Louke and Jan loved Canada and never looked back. They settled and built their first home in the Horseshoe Bay area, where they raised their four children and Jan worked in the forest and engineering industries.
Even though Louke was reserved and even shy, she was a risk-taker with a strong sense of personal style, generosity, responsibility, and adventure. This meant for much fun and excitement, including frequent house guests, large dinner parties, car-camping outings, skiing holidays, raising canaries, poodles and English Staffie terriers, and building an off-the-grid cabin in the West Chilcotin. She especially enjoyed the cabin for its wilderness solitude and the many delightful, rustic summers spent swimming, fishing, and learning about Chilcotin life. She briefly worked at Murchie’s in West Vancouver in the early 1970s after Roger died, and for the last seven years of Jan’s career, they moved to Montreal and then to Pakistan.
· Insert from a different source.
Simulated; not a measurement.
{"material": "Pnma PtSi(011) on I4/mmm Na₂HgO₂(001)", "family": "metals on semiconductors and insulators", "design": {"substrate": "Na2HgO2", "film": "PtSi", "fit": 1}, "method": "One abrupt interface between two stoichiometric slabs in vacuum, at 0 K, with the film strained to the substrate. Indices are on the axes of each space group's standard setting. Each crystal was relaxed beforehand in r²SCAN+rVV10 in VASP. The learned potential PET-MAD ranked its faces and endings, and with D3 chose the arrangement, and but for magnetic metals and some other magnets set the film's thinning and inner displacements and each slab's far face, which DFT holds as they are. r²SCAN+rVV10 in our DFT code (PAW, 480 eV, dipole correction) relaxed up to 6 Å on each side of the interface, and the same atoms of each slab alone, for up to three pairs of endings. The values are those of the pair with the highest work of separation less the cost of its two cuts, which is the potential's less what the bare slabs gain in DFT. Band edges are those of the unstrained bulk crystals in HSE06, plus any spin–orbit shift from r²SCAN in VASP, lined up by the atoms' potentials in each slab's middle, and followed to the interface along any field there.", "check_against_measurements": {"summary": "The barriers were compared with published measurements on 249 pairs, whatever face was measured and with a pair's two barriers related by its measured gap, and were 0.45 eV off for electrons and 0.53 for holes (root mean square), with the largest misses on wide gaps. Their differences between two substrates under one metal beat predicting none, though for electrons only narrowly without the gaps of over 5 eV, but those between two metals on one substrate didn't: they were 0.44 eV off against 0.38, though 70% of those measured at 0.2 eV or more had the right sign. The works were compared with those of 62 pairs, mostly from liquid drops on ceramics or glass and then raised by 28% (the median by which the solid metals' calculated surface energies exceed their liquids' measured surface tensions), and were 0.76 J/m² too high on average, most of all on nitrides, SiC and diamond, and their differences were worse than predicting none (1.04 against 0.54 J/m²). The dipole is unchecked. Where two metals' barriers were calculated to differ by 0.65 eV or more, the measured difference was typically a third of that, so a ranking of metals is the calculation's, and may not hold in real contacts. The 25 electron barriers that were calculated at 0.6 eV or less, with 1.5 eV or more for holes, were 0.5 eV too low on average. About a fifth of the library was added after this comparison: most of its magnets, ordered alloys and semimetals, every crystal of over 24 atoms,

After Jan retired, they built a new home in Ryder Lake in the east Fraser Valley, where they re-lived the rural lifestyle they so enjoyed in 1950s Horseshoe Bay. In 2006, they built their final home in Parksville.
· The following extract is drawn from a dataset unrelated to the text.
searched again, from another seed and with twice the effort. In r²SCAN+rVV10, 76 bound states moved by 0.06 eV on average (5% of the binding), and three were lower by 0.2 to 0.9 eV. 126 reactions' tops moved by 0.15 eV (13% of their mean distance from the gas's level): 12 were lower by 0.2 to 1.3 eV, and 14 higher by 0.2 to 1.0. So the fastest rate at 250 °C moved over a hundredfold on 17 of 75 faces. Both searches share their potentials and their rules for sites, and can miss the same path.", "Outside the rates, energies are electronic ones, extrapolated to no smearing, with no zero-point, thermal or entropy terms and no spin–orbit coupling. They hold for this slab and coverage, and the slab's size wasn't varied for this case.", "These are calculated steps on ideal slabs, and no forecast of whether or where a film grows, even where the methods agree. A rule that we built on such steps called 22 of 50 published cases of selective deposition rightly (44%), where always saying “no selectivity” gets 25.", "The SiOCH slab may not be in its lowest form, since for the SiO₂ slab that it was made from, other calculations of ours have found a form with other Si–O bonds that lies 1.6 eV lower in r²SCAN+rVV10, for one patch of 101 atoms (16 meV an atom)."], "doubts": ["This is one patch of 1.5 nm² of one glass, whose sites differ from each other and from other patches'. It has strained small rings, and hollows about 5 Å deep. Its methyls are all on top, where a real low-k film also has them inside, and often pores."], "on_the_full_layer": {"the_layer_alone": {"room_above_the_roomiest_site_Å": 6.0, "gap_eV": {"r²SCAN+rVV10": 5.81, "HSE06-D3(BJ)": 6.68}, "band_edges_from_the_vacuum_eV": {"r²SCAN+rVV10": {"highest_filled": -7.05, "lowest_empty": -1.24}, "HSE06-D3(BJ)": {"highest_filled": -7.72, "lowest_empty": -1.04}}, "dipole_e_Å": 0.0}, "binding": {"value": {"quantity": "adsorption energy of the whole precursor, which is negative where it binds", "eV": {"r²SCAN+rVV10": -0.82, "HSE06-D3(BJ)": -0.82, "optB88-vdW": -0.92, "rev-vdW-DF2": -0.66, "ωB97M-V": -0.91}, "agreement": "The slab's 5 methods with dispersion agree on the sign, and span 0.26 eV, or 32% of r²SCAN+rVV10's value."}, "held_by": "bonding of its Al to the face's O", "shortest_distances_Å": {"its Al to the face's O": 2.11}, "height_of_its_Al_above_the_undisturbed_layer's_highest_heavy_atom_Å": -1.3, "bader_charge_of_the_bound_molecule_e": 0.03}, "reactions": [{"sort": "exchange of its Et with the face's O–H", "equation": "O–H* + AlEt₃ → O–AlEt₂* + C₂H₆", "outcome": "DFT converged a saddle, which in the learned potential leads from the whole precursor to the products. On the way in between the inhibitors, the potential found no hump that lay above both its own top of the reaction and a level 1.1 eV under the gas.", "values": [{"quantity": "energy of the saddle, from the layer and the gas apart", "eV": {"r²SCAN+rVV10": 0.43, "HSE06-D3(BJ)": 0.49, "optB88-vdW": 0.39, "rev-vdW-DF2": 0.57, "ωB97M-V": 0.53}, "agreement": "The slab's 5 methods with dispersion agree on the sign, and span 0.18 eV, or 42% of r²SCAN+rVV10's value."}, {"quantity": "barrier, from the bound precursor to the saddle", "eV": {"r²SCAN+rVV10": 1.25, "HSE06-D3(BJ)": 1.31, "optB88-vdW": 1.32, "rev-vdW-DF2": 1.23, "ωB97M-V": 1.43}, "agreement": "The slab's 5 methods with dispersion span 0.20 eV, or 16% of r²SCAN+rVV10's value."}, {"quantity": "that top less the same reaction's on the clean face, each from its own reactants apart, in its own cell and at its own best site, which needn't be the same one", "eV": {"r²SCAN+rVV10": 1.22, "HSE06-D3(BJ)": 1.32, "optB88-vdW": 1.31, "rev-vdW-DF2": 1.25, "ωB97M-V": 1.22}, "agreement": "The slab's 5 methods with dispersion agree on the sign, and span 0.10 eV, or 8% of r²SCAN+rVV10's value."}, {"quantity": "reaction energy with all the products on the surface, from the layer and the gas apart", "eV": {"r²SCAN+rVV10": -1.73, "HSE06-D3(BJ)": -1.73, "optB88-vdW": -1.91, "rev-vdW-DF2": -1.57, "ωB97M-V": -1.83}, "agreement": "The slab's 5 methods with dispersion agree on the sign, and span 0.34 eV, or 20% of r²SCAN+rVV10's value."}, {"quantity": "reaction energy with its last product in the gas, from the layer and the gas apart", "eV": {"r²SCAN+rVV10": -1.42, "HSE06-D3(BJ)": -1.36, "optB88-vdW": -1.45, "rev-vdW-DF2": -1.27, "ωB97M-V": -1.48}, "agreement": "The slab's 5 methods with dispersion agree on the sign, and span 0.21 eV, or 15% of r²SCAN+rVV10's value."}], "states": [{"state": "the reaction's top", "energy_eV": 0.43, "lengths_Å": {"H108–C131": 1.55, "Al122–O107": 1.95, "O107–H108": 1.17, "Al122–C131": 2.12}, "height_of_its_Al_above_the_undisturbed_layer's_highest_heavy_atom_Å": -0.6, "bonded_neighbours_Å": {"O107": "H108 1.17, Si72 1.66, Al122 1.95", "H108": "O107 1.17, Al122 1.81", "Al122": "H108 1.81, O107 1.95, C124 1.97, C138 1.97, C131 2.12", "C131": "H136 1.09, H135 1.10, C130 1.54, Al122 2.12"}, "bader_charges_e": {"O107": -1.56, "H108": 0.48, "Al122": 2.4, "C131": -0.6}, "gap_eV": {"r²SCAN+rVV10": 4.6, "HSE06-D3(BJ)": 5.4}, "dipole_e_Å": 0.01}, {"state": "the products on the surface", "energy_eV": -1.73, "lengths_Å": {"H108–C131": 1.09, "Al122–O107": 1.74, "O107–H108": 5.21, "Al122–C131": 6.15}, "height_of_its_Al_above_the_undisturbed_layer's_highest_heavy_atom_Å": -1.3, "bonded_neighbours_Å": {"O107": "Si72 1.62, Al122 1.74", "H108": "C131 1.09", "Al122": "O107 1.74, C124 1.95, C138 1.97", "C131": "H136 1.09, H108 1.09, H135 1.09, C130 1.52"}, "bader_charges_e": {"O107": -1.69, "H108": -0.01, "Al122": 2.4, "C131": 0.04}, "gap_eV": {"r²SCAN+rVV10": 4.87, "HSE06-D3(BJ)": 5.7}, "dipole_e_Å": 0.11}, {"state": "the surface without what leaves", "energy_eV": -1.42, "lengths_Å": {"Al122–O107": 1.74}, "height_of_its_Al_above_the_undisturbed_layer's_highest_heavy_atom_Å": -1.3, "bonded_neighbours_Å": {"O107": "Si72 1.62, Al122 1.74", "Al122": "O107 1.74, C124 1.94, C138 1.97"}, "bader_charges_e": {"O107": -1.69, "Al122": 2.4}, "gap_eV": {"r²SCAN+rVV10": 4.91, "HSE06-D3(BJ)": 5.69}, "dipole_e_Å": 0.15}], "positions_Å": {"the reaction's top": "Si72 8.16 6.48 14.75; O107 8.20 5.29 15.90; H108 7.29 5.35 16.64; Al122 8.68 5.61 17.77; C123 8.87 3.46 19.82; C124 9.62 4.13 18.66; H125 9.49 2.73 20.35; H126 7.97 2.93 19.47; H127 8.53 4.19 20.56;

Louke loved family gatherings and intellectual conversation. She was a terrific cook and host, a fashionista, an appreciator of art and fine craft, a prolific reader and letter writer, a meticulous housekeeper, a quiet gardener, a lover of animals, birds, wildlife, and nature, and was hugely interested in the world around her. Even at 97, she loved to telephone and email, read the papers, watch her favourite tennis, curling, or news programs, and putter in her garden. In this way and with the help and companionship from her two wonderful caregivers, Monette Rata, and Angela Jupe, she maintained a strong connection with her family and friends.
Louke was predeceased by her son, Rutger, son-in-law, Robert Fontana, husband, Jan, and most of her immediate generation. She is survived by her three daughters: Eveline (Ken Jeannotte), Anna Fontana (step-grandchildren Kaitlin and Callie), and Fennya (Lindsay Jones and grandchildren Russell (Amrit) and Megan (Nigel)). We will elprofoundly miss her elegance, her sense of adventure and her firm, but loving resolve. She was a wonderful mother, grandmother, daughter, sister and aunt, and an exceptional role-model.
Funeral arrangements by Yates Memorial Services in Parksville, BC. In lieu of flowers, please make donations in Louke’s memory to the Nature Conservancy of Canada or other conservation organizations.